PASSAGE SHOWN >>
= Beginning of Section =

Question

I'm new to clojure and have been working with enlive to transform text nodes of html documents. My end goal is to convert the structure back into html, tags and all.

I'm currently able to take the structmap returned by enlive-html/html-resource and transform it back to html using

(apply str (html/emit* nodes))

where nodes is the structmap.

I'm also able to transform the structmap's :content text nodes as I wish. However, after transforming the content text nodes of the structmap, I end up with a lazyseq of MapEntries. I want to transform this back into a structmap so I can use emit* on it. This is a little tricky because the lazyseqs & structmaps are nested.

tldr:

How do I transform:

([:tag :html]
 [:attrs nil]
 [:content
  ("\n"
   ([:tag :head]
    [:attrs nil]
    [:content
     ("\n  "
      ([:tag :title] [:attrs nil] [:content ("Page Title")])
      "  \n")])
   "\n"
   ([:tag :body]
    [:attrs nil]
    [:content
     ("\n  "
      ([:tag :div]
       [:attrs {:id "wrap"}]
       [:content
        ("\n    "
         ([:tag :h1] [:attrs nil] [:content ("header")])
         "\n    "
         ([:tag :p] [:attrs nil] [:content ("some paragrah text")])
         "\n  ")])
      "\n")])
   "\n\n")])

into:

    {:tag :html,
 :attrs nil,
 :content
 ("\n"
  {:tag :head,
   :attrs nil,
   :content
   ("\n  " {:tag :title, :attrs nil, :content ("Page Title")} "  \n")}
  "\n"

= End of Section =

TASK >> Decide whether each of these statements agrees with the post about enlive and structmaps, answering yes or no and quoting the words that settle it: (a) The writer has long experience with clojure. (b) The writer is able to change the :content text nodes of the structmap as desired. (c) Once the content text nodes have been transformed, the result is a lazyseq of MapEntries.

ENTRIES SUPPLIED >>
= Beginning of Section =

Relaxed structures: AlB2N2P

One point defect at a time was put into AlB2N2P: N vacancy (next to 2 B); Al vacancy; P vacancy. The perfect cell has 36 atoms. Its lattice was held, and the atoms relaxed.

AlB2N2P (Cm), relaxed in r2SCAN+D3(BJ):
{"group": "Cm", "cell": {"a": 10.886, "b": 2.898, "c": 4.901, "beta": 95.52}, "sites": [["Al", "2a", 0.4654, 0.5, 0.9232], ["B", "2a", 0.1568, 0.5, 0.6921], ["B", "2a", 0.3577, 0, 0.3273], ["N", "2a", 0.1115, 0, 0.7532], ["N", "2a", 0.4329, 0, 0.1157], ["P", "2a", 0.309, 0.5, 0.5219]]}

AlB2N2P (Cm), relaxed in PBE+D3(BJ):
{"group": "Cm", "cell": {"a": 10.841, "b": 2.902, "c": 4.861, "beta": 97.18}, "sites": [["Al", "2a", 0.4668, 0.5, 0.925], ["B", "2a", 0.1565, 0.5, 0.6916], ["B", "2a", 0.3565, 0, 0.3254], ["N", "2a", 0.1127, 0, 0.7548], ["N", "2a", 0.4347, 0, 0.1204], ["P", "2a", 0.3061, 0.5, 0.5162]]}

A neutral N vacancy (next to 2 B) in AlB2N2P (Cm), 36-atom cell, relaxed in r2SCAN+D3(BJ):
35
Lattice="-5.4878 -4.3471 4.2897 5.4878 -4.3471 -4.2897 5.33 4.3471 5.5106" pbc="T T T"
B 3.697 -2.898 -1.111
N 4.243 -4.337 -0.8
N 4.243 -1.459 -0.8
Al 0.429 -5.79 -0.281
Al 5.866 -1.44 0.163
N 0.939 -7.245 0.678
N 0.607 -4.273 0.67
N 0.607 -1.523 0.67
N 6.225 -2.898 1.151
N 6.068 -0.019 1.25
B 1.443 -4.316 1.746
B 1.443 -1.48 1.746
B 1.755 -7.245 1.783
B 6.949 -2.898 2.315
B 6.834 0.019 2.392
P 2.242 -5.727 2.788
P 2.242 -0.069 2.788
P 1.924 -2.898 2.881
B -1.75 -4.356 3.154
B -1.75 -1.44 3.154
P 7.419 -1.442 3.383
N -1.297 -2.898 3.517
P 7.253 1.449 3.517
B 3.611 -2.898 3.868
B 3.854 -5.499 3.951
Al -5.059 -4.353 4.008
B 3.854 -0.297 3.951
N 4.172 -4.154 4.266
N 4.172 -1.642 4.266
Al 0.378 -0.009 4.453
Al 0.206 -2.898 4.596
Al 5.138 1.449 5.015
N 0.58 -1.43 5.54
B 1.346 -1.468 6.682
P 1.932 -0.007 7.673

A neutral N vacancy (next to 2 B) in AlB2N2P (Cm), 36-atom cell, relaxed in PBE+D3(BJ):
35
Lattice="-5.3833 -4.3533 4.1759 5.3833 -4.3533 -4.1759 5.3704 4.3533 5.5459" pbc="T T T"
B 3.653 -2.902 -1.053
N 4.19 -4.342 -0.734
N 4.19 -1.462 -0.734
Al 0.418 -5.797 -0.266
Al 5.817 -1.438 0.244
N 0.938 -7.256 0.704
N 0.596 -4.277 0.698
N 0.596 -1.528 0.698
N 6.187 -2.902 1.237
N 6.001 -0.022 1.36
B 1.469 -4.321 1.752
B 1.469 -1.483 1.752
B 6.953 -2.902 2.379
B 6.809 0.021 2.48
P 2.306 -5.732 2.772
P 2.306 -0.072 2.772
P 1.967 -2.902 2.884
B -1.684 -4.364 3.093
B -1.684 -1.441 3.093
P 7.448 -1.443 3.433
N -1.25 -2.902 3.47
P 7.257 1.451 3.598
Al -4.965 -4.361 3.91
B 3.639 -2.902 3.891
B 3.888 -5.508 3.972
B 3.888 -0.296 3.972
N 4.196 -4.161 4.302
N 4.196 -1.643 4.302
Al 0.434 -0.013 4.42
Al 0.235 -2.902 4.587
Al 5.145 1.451 5.054
N 0.618 -1.429 5.536
B -3.591 -2.902 5.962
B 1.426 -1.472 6.656
P 2.065 -0.008 7.609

= End of Section =

SOLUTION TO THIS TASK >>
(a) No: "I'm new to clojure".
(b) Yes: "I'm also able to transform the structmap's :content text nodes as I wish."
(c) Yes: "after transforming the content text nodes of the structmap, I end up with a lazyseq of MapEntries".